Since this doesn't seem to be happening anywhere else, this is most likely a problem specific to the linux-386-sid builder. Something on that system is causing the os/exec tests to run with an unexpectedly open file descriptor.

@bradfitz Is there anything unusual about the linux-386-sid builder?
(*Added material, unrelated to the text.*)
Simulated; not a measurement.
{"formula": "MgMnTe2", "space_group": "R3m", "property": "magnetocrystalline anisotropy and orbital moments", "method": {"name": "r²SCAN with spin–orbit coupling, by second variation with a local stand-in for r²SCAN's exchange–correlation kernel in the spins' response", "program": "dft", "known_error": "On insulators with first-row d³ or high-spin d⁵ ions in our tests, it missed the measured anisotropy by up to 0.35 meV per magnetic atom."}, "notes": ["These values belong to the calculated collinear order, which may well not be the real one, and another order would have others.", "Orbital moments are means over a site's atoms, within atomic spheres, in second variation, and positive where parallel to the atom's spin.", "The finest k-mesh has 288 points, with 145 empty bands and a smearing of 0.05 eV.", "The anisotropy is for 0 K, and includes the dipolar energy. We haven't tested the orbital moments against measurements.", "The remaining notes are on the crystal's structure and ground state.", "A non-collinear magnetic order, of which none was calculated, may be lower.", "Without a U, the gap in r²SCAN+rVV10 of a compound with moments on an open d shell can be several times too narrow.", "With spin–orbit coupling a gap in r²SCAN+rVV10 is usually too narrow, so it needn't be nearer the real one than the gap without.", "r²SCAN+rVV10 can choose the wrong magnetic order, or give one to a crystal that really has none."], "caution": "The crystal's structure or ground state is in some doubt; see the notes after the results.", "values": {"anisotropy_constant_MJ_per_m3": 0.013, "anisotropy_energy_meV_per_magnetic_atom": 0.011, "easy_axis": "b", "hard_axis": "[1 0.50 −0.12]", "direction_is_clear_of_the_known_error": false, "orbital_moments_μB": {"spins along b": {"Mn": 0.02}, "spins along [1 0.50 0.26]": {"Mn": 0.02}}}, "structure": {"cell": {"a": 4.499, "c": 22.043}, "sites": [["Mg", "3a", 0, 0, 0], ["Mn", "3a", 0, 0, 0.4995], ["Te", "3a", 0, 0, 0.1267], ["Te", "3a", 0, 0, 0.6231]], "relaxed_in": "r²SCAN+rVV10", "starting_structure": "a calculated one from the Alexandria database"}, "ground_state": {"method": "r²SCAN+rVV10", "program": "dft", "energy_above_hull_meV_per_atom": 23, "magnetic_order": "antiferromagnetic"}, "notes_on_the_results": {"notes": ["In the calculated order, spins are opposed in 2/3 of the Mn–Mn pairs at 4.50 Å. The real crystal's pattern can be another.", "Spin–orbit coupling is added to the collinear state by second variation. In r²SCAN the spin moments within atomic spheres are Mn ±4.38 μB. Without spin–orbit coupling, and on a rough k-mesh, the gap is about 2.3 eV.", "The easiest direction comes out as b. Spins along [1 0.50 0.26] cost 0.0106 meV per magnetic atom more, and along [1 0.50 −0.12], the hardest, 0.1548. The barrier between the first two is K = 0.0132 MJ/m³, to within about 0.0002 from the k-points and their smearing. K is less than semilocal functionals usually miss by in an insulator, so which direction is easier isn't settled. The order has less symmetry than the crystal, and this is for the domain whose spins are reversed by the shortest step along [110] and kept by that along b.", "In meV per magnetic atom, the energy along [1 0.50 0.26] less that along b is made of −0.0227 from spin–orbit coupling in second variation and +0.0333 from the dipolar fields of every atom's moment, an anion's too (without a sample's shape). Half the change in each element's spin–orbit energy is Mg −0.0003, Mn +0.0137, Te −0.0338. That splits what two elements cause together equally between them, and would add up to the first part if second order were exact.", "The remaining notes are on the crystal's structure and ground state.", "In its magnetic order, a distortion strains the crystal by up to 0.4%, which is averaged out in the structure that is given."]}, "run_times": {"this_property": ["r²SCAN single point with force-theorem magnetic anisotropy (8 atoms, 36 k-points, spin-polarised): 1.8 min on 4 vCPUs (Intel Xeon).", "r²SCAN single point with force-theorem magnetic anisotropy (8 atoms, 36 k-points, 288-point k-mesh for the non-self-consistent bands, spin-polarised): 2.8 min on 16 vCPUs (Intel Xeon).", "pymatgen, Ewald sums of magnetic dipoles: 1 s on 4 vCPUs (AMD EPYC).", "Together these used 52 vCPU-minutes."]}}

@ianlancetaylor ianlancetaylor modified the milestones: Go1.11, Go1.12 Jun 27, 2018
@bradfitz
Copy link
Contributor

The 386-sid builder is an amd64 Docker container (like all our linux-386-*) builders with the "debian:sid" base layer (https://github.com/golang/build/blob/master/env/linux-x86-sid/Dockerfile). We occasionally re-build it to reflect the ever-changing Debian sid.

Last updates:

  • April 11, 2017
  • Nov 2, 2017
  • May 8, 2018 (current)

@ALTree
Copy link
Member Author

ALTree commented Jul 7, 2018

This was reported to also happen on a linux_386 Virtualbox machine with an updated Ubuntu Mate 18.04 LTS and boostrap Go version 1.4.3 (Issue #26261).

@mikesmitty
Copy link

Ran into this issue with 1.11rc2 on Fedora 27 i386 as well:

--- FAIL: TestExtraFiles (0.07s)
    exec_test.go:607: Run: exit status 1; stdout "leaked parent file. fd = 66; want 65\n", stderr ""
FAIL
FAIL	os/exec	1.074s

@bobvanderlinden
Copy link

bobvanderlinden commented Sep 15, 2018

This happens on NixOS as well. There it seems to be happening reliably as I can reproduce it on my laptop again and again. The NixOS build server also reproduces the error for every build.

This happens on go 1.11.

For reference: https://hydra.nixos.org/build/80999166/nixlog/12

bobvanderlinden added a commit to bobvanderlinden/nixpkgs that referenced this issue Sep 15, 2018
This seems to only happen on i686 on go 1.11. It also happens on
Debian. For more information:

golang/go#25628
Mic92 pushed a commit to NixOS/nixpkgs that referenced this issue Sep 16, 2018
This seems to only happen on i686 on go 1.11. It also happens on
Debian. For more information:

golang/go#25628
(cherry picked from commit 0bf6b44)
@ianlancetaylor
Copy link
Contributor

@bradfitz The test will try to run lsof when it finds a leaked FD. That isn't happening on linux-386-sid. Could we get the lsof package installed on that system?

@bradfitz
Copy link
Contributor

@ianlancetaylor, I filed #29347 for somebody to do that.

@bcmills
Copy link
Contributor

bcmills commented Jun 14, 2019

Still flaky, but no lsof yet.
https://build.golang.org/log/337a9a3bfffb327f66750c82f0ab47b9f796576b

@bcmills
Copy link
Contributor

bcmills commented Jul 3, 2019

@andybons andybons modified the milestones: Go1.13, Go1.14 Jul 8, 2019
@rsc
Copy link
Contributor

rsc commented Mar 24, 2020

I am a bit confused about this code:

    for fd := uintptr(3); fd <= 100; fd++ {
            if poll.IsPollDescriptor(fd) {
                    continue
            }
            // We have no good portable way to check whether an FD is open.
            // We use NewFile to create a *os.File, which lets us
            // know whether it is open, but then we have to cope with
            // the finalizer on the *os.File.
            f := os.NewFile(fd, "")
            if _, err := f.Stat(); err != nil {
                    // Close the file to clear the finalizer.
                    // We expect the Close to fail.
                    f.Close()
            } else {
                    fmt.Printf("fd %d open at test start\n", fd)
                    haveUnexpectedFDs = true
                    // Use a global variable to avoid running
                    // the finalizer, which would close the FD.
                    unfinalizedFiles = append(unfinalizedFiles, f)
            }
    }

This is in a func init. I don't understand what is starting the network at all. Why is poll.IsPollDescriptor required?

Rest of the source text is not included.